The Canadians at Vimy



On Easter Monday, the 9th April, 4 Canadian divisions under the command of Lieutenant General Sir Arthur Currie attacked and seized the Vimy ridge in the Pas-de-Calais region, capturing it in gusting winds that brought snow and hailstones. Four days later the enemy had been pushed back 10 kilometres, at a cost of 3,598 Canadian lives. In tribute to those fellow countrymen who had fought during the First World War and particularly to those who had lost their lives, the Canadians erected a commemorative monument on the Vimy ridge, designed by the architect Walter Allward, which was inaugurated in 1936. On its base are inscribed the names of the 11,285 Canadians killed in France who had no recognised grave. It was from one of the Canadian cemeteries in the area that the remains of an unidentified soldier were chosen to represent all those Canadians who had fought since the creation of the Confederation in 1867. On 25th May 2000, accolades were paid to this unknown soldier at the foot of the monument, before his coffin was transferred to Ottawa for burial at Canada's commemorative war monument, at the base of which the remains of the unknown soldier of Vimy would be preserved forever in a sarcophagus made of Quebec granite.

Georges Guynemer



In 1914, Georges Guynemer wanted to enlist. Because of his poor health, he was refused by the infantry and later by the cavalry, before being accepted into the air force. After his training, in June 1915, he joined the Cigognes (Storks) squadron in Valenciennes. On 19th July 1915, he chalked up his first victory. He was promoted to sergeant and received the Légion d'Honneur as a reward for the spirit he had shown. On 12th March 1916, he was wounded on the Verdun front. Resuming fighting in May 1916. he took part in the battle of the Somme and won 21 officially recognised victories in 6 months. On 5th July 1917, Captain Guynemer was made an officer of the Légion d'Honneur. The newspapers made him famous throughout the whole of France. In July 1917, the squadron transferred to Flanders. Now a commander, he won 54 victories. On 11th September 1917, he took off from Saint-Pol-sur-Mer for Poelcapelle in Belgium. According to the Germans, he was shot down by one of their aircraft. A German patrol discovered his body and brought back his identity papers. But during the night of the 11th September intense artillery fighting tore apart the ground. The pilot's body disappeared. A legendary hero of the French air force, his motto "faire face" ("facing up to things") has been adopted by the Air Force Training school.

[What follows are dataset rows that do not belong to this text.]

Values estimated by a neural network for possibly hypothetical materials (not calculations)

Au₃IrGa₃Zn₁₃Mg₃ (P2₁/m) by ML-r2SCAN → formation energy -0.18 eV/atom
AlSb/InAsP (P content 12.5%), strained to GaSb (110) by ML-HSE06+SOC (remark: this method failed a lab check) → electron barrier from the first layer into the second -1.38 eV
Th₃La₃Si₄ (Amm2) by ML-r2SCAN → estimated band gap 0.00 eV
(101) MgLi₂O₂ surface (Immm) by ML-r2SCAN+U+rVV10 → surface energy 0.98 J/m2
InAsP (P content 25%)/Al₀.₁₂₅Ga₀.₈₇₅As₀.₅₆₂₅Sb₀.₄₃₇₅, strained to InP (110) by ML-HSE06+SOC (remark: this method failed a lab check) → electron barrier from the first layer into the second 0.47 eV
InZr₄C₂ (Cmcm) by ML-r2SCAN → formation energy -0.73 eV/atom
VEuBa₂O₆ (C222) by ML-r2SCAN+U (remark: without LO-TO splitting) → highest zone-center phonon frequency 808 cm-1
Pt₃Sn(111)–BaO(001) interface by ML-r2SCAN+rVV10 with HSE06 band edges → electron barrier 1.70 eV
AcCuOS (Pmmn)
functional: ML-DFT-r2SCAN
elastic modulus c33: 116 GPa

Crystal, Space group, Theory, Result
YBi2Se4, R-3m, ML-r2SCAN, reflectance (633 nm) 31.9 %
VSiPd2As2, Pmc2_1, ML-r2SCAN, largest spin moment within a sphere 1.49 μB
Task: estimate the ML-HSE06 result for Ag2HfF6 [P-62m].
Answer: ε_inf 2.76

Task: estimate the ML-HSE06 result for Zn4O3S [I-42m].
Answer: ε_inf 4.31

Task: estimate the ML-r2SCAN result for C₆H₄O₂N₂ [P-1].
Answer: ε_inf 3.16

Q: What does ML-PBE0 give for CaSr₇Ga₄Sb₄O₂₄ [P3m1]?
A: The ε_inf is 3.75.

Q: What does ML-r²SCAN+U and HSE06 give for Rb₂CaMnO₄ [P2₁/m]?
A: The ε_inf is 3.16.

Q: What does ML-HSE06 give for NaNi(SO₄)F [C2/c]?
A: The ε_inf is 2.52.

Task: estimate the ML-HSE06 result for Fr2Na2Tl2HgF14 [Fm-3m].
Answer: ε_inf 2.45

Task: estimate the ML-HSE06 result for BaCo2GeS4 [P3121].
Answer: ε_inf 7.27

Tanks leaving for the assault



Trench warfare, which succeeded the war of movement from autumn 1914 onwards, made any breakthrough on the western front difficult. A French officer, Colonel Estienne, was convinced that victory would come to whoever could mount cannons on armoured tanks. An engineering student at 19 years of age and a mathematician with a passion for new technology, he devised a land battle cruiser armed with a cannon. At the beginning of 1917, the French army had 208 tanks, both the 13.5 tonne Schneiders and the 23 tonne Saint-Chamonds.

It was during the Nivelle offensive on the Chemin des Dames, that the first tanks, known as "assault artillery", were launched. But the Schneider tanks employed were heavy, hard to handle and vulnerable with their fuel tanks at the front: 60% of them were destroyed. But, despite its failure, this "debut" was "the time and place of the birth of what would be the French armoured army", according to general Jean Delmas, the former head of the department of the history of the land army. In operations that followed, the armoured vehicles distinguished themselves, particularly during the Malmaison offensive of the 23rd October 1917. Their usefulness, especially that of the 8.5 tonne Renault FT 17 (8,5 tonnes) light tanks, was demonstrated during the fighting of 1918. "In the past, death was the cruel stranger, the visitor on tiptoes. Today it is the mad dog of the house" Georges Duhamel, La vie des martyrs - 1917.